Malta Independent Friday, 3 May 2013, 13:23 Last update: about 11 years ago

 

David Cameron's Conservative Party has taken a drubbing in local elections amid a surge of support for an anti-European Union and anti-immigration party, heaping pressure on the prime minister to shore up support ahead of the next general election.

The early results Friday show that the right-wing United Kingdom Independence Party, or UKIP, won 42 county council seats, while the opposition Labour Party gained 26. The Liberal Democrats — junior partners in Britain's coalition government — were down 16 county council seats, while Cameron's ruling Conservatives lost 74 seats.

UKIP leader Nigel Farage — whose party Cameron once referred to as a bunch of "fruitcakes, loonies and closet racists" — said the results will send a "shock wave" through the British political establishment.

"This is a real sea-change in British politics," Farage told the BBC.

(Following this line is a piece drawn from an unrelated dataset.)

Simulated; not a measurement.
{"kind": "a ferroelectric domain wall's energy and its barrier to moving", "material": "Hf₀.₅Zr₀.₅O₂ (ordered, in planes that alternate along c)", "phase": "the polar orthorhombic phase (Pca2₁), with its long axis a, its polar and spacer layers of oxygen stacked along b, and its polar axis c. Its non-polar parent is taken as the cubic fluorite", "condition": "a bulk crystal strained across its polar axis, by −1% in both directions, with c relaxed, as in a film", "wall": "180° wall on (010), with the tetragonal pattern reversed and the polar layers in register, which is locally Pbca", "domains": "B is A under the operation (a,b,−c) about a cation's site of the cubic fluorite. The tetragonal pattern is the oxygen columns' alternating shift along a.", "route": "As the wall moves, the threefold oxygens pass through the cations' plane, into the next tetrahedron along c. A layer that is half switched shears towards the monoclinic phase, and isn't counted as a form of this wall.", "method": "Plane-wave PAW DFT at 0 K, with no applied field and no zero-point energy, in our DFT code, whose builds are named with the runs below. The main method is r²SCAN+rVV10, on whose forces the structures were relaxed. The periodic cell has 132 sites and two walls, and is 55 Å long. Its first two vectors are the single domain's, and its third was free, under that domain's own stress, so that the energies are enthalpies. The two domains were joined at a plane and relaxed, from 1 start. The learned potential PET-MAD then relaxed 15 shaken or shifted copies of one wall, and found no other low form that hadn't sheared. The step is a climbing elastic band of 9 images, on which one wall moves by 4.99 Å to its next like place, everywhere at once. PET-MAD relaxed 4 starting paths, and DFT 1 of them, with steps that the potential proposed. The barrier counts from the wall's own form, and a band can pass a monoclinic layer that lies lower than its images show. In unstrained HfO₂, on the route where the oxygens cross the cations' plane, that layer relaxed to below the wall in r²SCAN+rVV10, and the climb out of it is 8% higher than the barrier. Under compression, or in other functionals, we estimate up to about 40% on that route. For those starts and steps, a rough term for long-range electric fields was added to the potential. All that was done again in r²SCAN and PBEsol, each from its own relaxed crystal. The values in LDA and HSE06 are single points on the main method's structures, stretched to each one's own lattice, which tend to agree better than separate relaxations would. Our DFT code's energies are on a 4×4×1 k-mesh through Γ, where the relaxations had it shifted, at a cutoff of 540 eV (510 in HSE06). Its search for lower electronic states was on for each of those points, which were closed shells, without spin. A real wall moves far more easily, by small nuclei and with the help of heat.", "numerical_checks": "In a few early wurtzites and PbTiO₃, VASP's wall energies and barriers on the same structures lay within 3% of these. In 19 walls a search three times as wide changed no energy by over 0.1%, and lowered no barrier by over 3.4 mJ/m² (7%). But in four walls of LiNbO₃ and LiTaO₃, picked because they broke a trend, such a search moved barriers by up to 16%. In 14 short cells the RPA's wall energies lay within 7% of r²SCAN's, and its barriers within 7% in eight wurtzites and PbTiO₃, but 3 to 51% higher in five fluorites. In longer cells GaN's values moved by under 1%, and the energy and barrier of PbTiO₃'s 90° wall by 1.5 and 11%.", "series": ["The 180° wall on (010), with the tetragonal pattern reversed and the polar layers in register, which is locally Pbca, moving so that the threefold oxygens pass through the cations' plane, into the next tetrahedron along c, in bulk Hf₀.₅Zr₀.₅O₂ (ordered, in planes that alternate along c) that is strained across its polar axis, changing the biaxial strain"], "lab_check": "No measured wall energy, barrier or binding energy was found for HfO₂ or ZrO₂, so these values are unchecked. Of the first twelve 180° walls calculated in Hf₀.₅Zr₀.₅O₂, the main method's lowest is the one that is locally Pbca, which is the one that has been imaged (PMC8814215). That is a weak test, since earlier calculations agree. A preprint's line scans find more La at two of HfO₂'s walls than in the domains (arXiv:2603.15041), and our mark, set beforehand, was that La paired with a vacancy binds by over 0.05 eV at more than half of the walls. It does so at four of the six that were calculated, one of them by only 0.07 eV, and the other two give no binding, since the vacancy hops. That too is weak, as it tests only a sign, and our rule for telling a hop was settled after those runs.", "wall_energy_mJ_per_m2": {"r²SCAN+rVV10": -50.1, "r²SCAN": -40.4, "PBEsol": -41.8, "LDA": -48.3, "HSE06": -31.1}, "barrier_to_one_step_mJ_per_m2": {"r²SCAN+rVV10": 198.3, "r²SCAN": 203.9, "PBEsol": 197.9, "LDA": 213.3, "HSE06": 233.5}, "agreement": "The methods agree on the sign of the wall's energy, and span 38% of the largest value. The methods agree on the sign of the barrier, and span 15% of the largest value.", "frame": "The wall lies in the xy plane, with the domain A above it and B below, and a step moves it upwards, so that B grows. From the non-polar parent, A's cations are shifted against its anions towards +x, and B's towards −x, and at a 90° wall both towards +z as well. A row is a line of atoms along x.", "in_r²SCAN+rVV10": {"single_domain": {"lattice_Å": {"a": 5.198, "b": 4.989, "c": 5.096}, "tensile_stress_GPa": {"a": -5.0, "b": -4.9, "c": 0.0}, "change_of_polarisation_as_the_wall_passes_by_Berry_phases_µC_per_cm2": 132.9}, "expansion_across_the_wall_pm": -3, "offset_of_A's_cation_lattice_from_B's_along_x_and_y_pm": [-8, 0], "rows_across_the_wall": {"columns": "element, height above the wall (Å), shift along x (Å) from the middle of its four cations in the cubic parent", "rows": ["O -7.5 0.591", "O -7.5 0.593", "O -5.0 0.002", "O -5.0 0.001", "O -2.5 0.615", "O -2.5 0.626", "O 0.0 0.015", "O 0.0 -0.015", "O 2.5 -0.626", "O 2.5 -0.615", "O 5.0 -0.001", "O 5.0 -0.001", "O 7.5 -0.592", "O 7.5 -0.590"]}, "bonds_and_charges": {"about": "An ion's neighbours are the counter-ions within 1.27 times the mean of its three shortest bonds.", "in_a_domain": {"O": {"least_and_most_Bader_charge": [-1.36, -1.34]}, "Hf": {"ions_by_number_of_neighbours": {"7": 2}, "shortest_mean_longest_bond_Å": [2.022, 2.135, 2.218], "least_and_most_Bader_charge": [2.73, 2.73]}, "Zr": {"ions_by_number_of_neighbours": {"7": 2}, "shortest_mean_longest_bond_Å": [2.023, 2.15, 2.232], "least_and_most_Bader_charge": [2.69, 2.69]}}, "within_2.9_Å_of_the_wall": {"O": {"least_and_most_Bader_charge": [-1.36, -1.34]}, "Hf": {"ions_by_number_of_neighbours": {"7": 2}, "shortest_mean_longest_bond_Å": [2.023, 2.133, 2.204], "least_and_most_Bader_charge": [2.73, 2.73]}, "Zr": {"ions_by_number_of_neighbours": {"7": 2}, "shortest_mean_longest_bond_Å": [2.023, 2.149, 2.219], "least_and_most_Bader_charge": [2.69, 2.69]}}, "the_same_at_the_top_of_the_step": {"Hf": {"ions_by_number_of_neighbours": {"6": 1, "7": 2}, "shortest_mean_longest_bond_Å": [1.996, 2.123, 2.212], "least_and_most_Bader_charge": [2.71, 2.73]}, "Zr": {"ions_by_number_of_neighbours": {"6": 1, "7": 2}, "shortest_mean_longest_bond_Å": [1.997, 2.138, 2.225], "least_and_most_Bader_charge": [2.67, 2.69]}, "O": {"least_and_most_Bader_charge": [-1.36, -1.33]}}}, "step": {"wall's_area_in_the_cell_Å2": 26.5, "images'_energies_meV": [0, 9, 32, 159, 327, 27, 328, 189, 42, 9, 0], "share_of_the_step's_dipole_by_formal_charges": [0.0, 0.01, 0.03, 0.11, 0.27, 0.5, 0.73, 0.87, 0.97, 0.99, 1.0], "furthest_move": "O, by 1.22 Å", "order": "The cell's 2 moving rows go partly out of step."}}, "in_r²SCAN": {"lattice_Å": {"a": 5.213, "b": 5.0, "c": 5.11}, "tensile_stress_GPa": {"a": -4.8, "b": -4.8, "c": 0.0}, "change_of_polarisation_as_the_wall_passes_by_Berry_phases_µC_per_cm2": 135.1}, "in_PBEsol": {"lattice_Å": {"a": 5.19, "b": 4.983, "c": 5.09}, "tensile_stress_GPa": {"a": -4.8, "b": -4.7, "c": 0.0}, "change_of_polarisation_as_the_wall_passes_by_Berry_phases_µC_per_cm2": 132.8}, "band_edges": {"about": "On the k-mesh, with the potentials lined up in the middles of the domains.", "r²SCAN+rVV10": {"gap_of_a_single_domain_eV": 4.527, "gap_of_the_cell_with_walls_eV": 4.49, "shifts_of_its_valence_and_conduction_edges_eV": [-0.01, -0.05]}, "HSE06": {"gap_of_a_single_domain_eV": 5.645, "gap_of_the_cell_with_walls_eV": 5.608, "shifts_of_its_valence_and_conduction_edges_eV": [-0.01, -0.05]}}, "structure_in_r²SCAN+rVV10": {"about": "The atoms within 5.5 Å of the plane where the domains were joined, in Å.", "cell": [[5.096, 0.0, 0.0], [0.0, 5.198, 0.0], [0.001, 0.0, 54.808]], "atoms": ["O 1.310 1.362 -4.760", "O 3.874 1.233 -4.763", "O 1.309 3.964 -5.192", "O 3.873 3.829 -5.189", "Hf 0.044 2.770 -3.826", "Zr 2.592 -0.171 -3.818", "O -0.619 1.921 -2.108", "O 1.919 0.633 -2.080", "O -0.606 4.519 -2.862", "O 1.929 3.235 -2.886", "Hf 0.027 0.177 -1.142", "Zr 2.574 2.424 -1.148", "O 1.283 1.361 0.228", "O 3.848 1.240 0.230", "O 1.254 3.839 -0.234", "O 3.818 3.960 -0.232", "Hf -0.022 2.777 1.138", "Zr 2.527 -0.175 1.145", "O 0.612 1.920 2.858", "O 3.173 0.636 2.883", "O 0.624 4.521 2.104", "O 3.182 3.232 2.077", "Hf -0.039 0.171 3.822", "Zr 2.509 2.429 3.815", "O 1.229 1.230 5.185", "O 3.792 1.365 5.188", "O 1.228 3.832 4.759", "O 3.792 3.961 4.756"]}, "run_times": ["r²SCAN+rVV10 relaxation of the unit cell in our DFT code, with starts or steps proposed by the learned potential PET-MAD, and its Berry phases, 2 runs (12 atoms): 55 to 88 s each on 8 vCPUs (AMD EPYC).", "r²SCAN+rVV10 relaxations and elastic bands of a clean wall in our DFT code, with starts or steps proposed by the learned potential PET-MAD and a rough term for long-range fields (132 atoms): 5,108 s on 16 vCPUs (AMD EPYC).", "r²SCAN+rVV10 single points in our DFT code, with a search for lower electronic states (132 atoms): 1,147 s on 16 vCPUs (AMD EPYC).", "LDA relaxation of the unit cell in our DFT code, with starts or steps proposed by the learned potential PET-MAD, and its Berry phases, 2 runs (12 atoms): 55 to 106 s each on 8 vCPUs (AMD EPYC).", "LDA single points in our DFT code, with a search for lower electronic states (132 atoms): 314 s on 16 vCPUs (AMD EPYC).", "HSE06 relaxation of the unit cell in our DFT code, with starts or steps proposed by the learned potential PET-MAD, 2 runs (12 atoms): 60 to 95 s each on 8 vCPUs (AMD EPYC).", "HSE06 single points in our DFT code, with a search for lower electronic states (132 atoms): 133 s on one H200.", "r²SCAN relaxation of the unit cell in our DFT code, with starts or steps proposed by the learned potential PET-MAD, and its Berry phases, 2 runs (12 atoms): 61 to 98 s each on 8 vCPUs (AMD EPYC).", "r²SCAN relaxations and elastic bands of a clean wall in our DFT code, with starts or steps proposed by the learned potential PET-MAD and a rough term for long-range fields (132 atoms): 6,104 s on 16 vCPUs (AMD EPYC).", "r²SCAN single points in our DFT code, with a search for lower electronic states (132 atoms): 1,140 s on 16 vCPUs (AMD EPYC).", "PBEsol relaxation of the unit cell in our DFT code, with starts or steps proposed by the learned potential PET-MAD, and its Berry phases, 2 runs (12 atoms): 62 to 103 s each on 8 vCPUs (AMD EPYC).", "PBEsol relaxations and elastic bands of a clean wall in our DFT code, with starts or steps proposed by the learned potential PET-MAD and a rough term for long-range fields (132 atoms): 4,173 s on 16 vCPUs (Intel Xeon).", "PBEsol single points in our DFT code, with a search for lower electronic states (132 atoms): 386 s on 16 vCPUs (AMD EPYC)."]}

The rise of UKIP adds to pressure on Cameron to staunch a flow of voters from his party ahead of the next general election in 2015 and to take a harder line on European reform and immigration.

The results could lend momentum to voices within Cameron's party urging the prime minister to introduce legislation needed to enshrine his pledge for a referendum on European Union membership by 2017.

Michael Fabricant, the Conservative Party's vice-chairman, confessed he was unsure what voters were saying. "''I hope there will be some serious research about exactly WHAT message UKIP voters are giving: none-of-the-above, or specific issues," he said in a Twitter message.

Voting took place in 34 council contests across England, plus the Isle of Anglesey in Wales.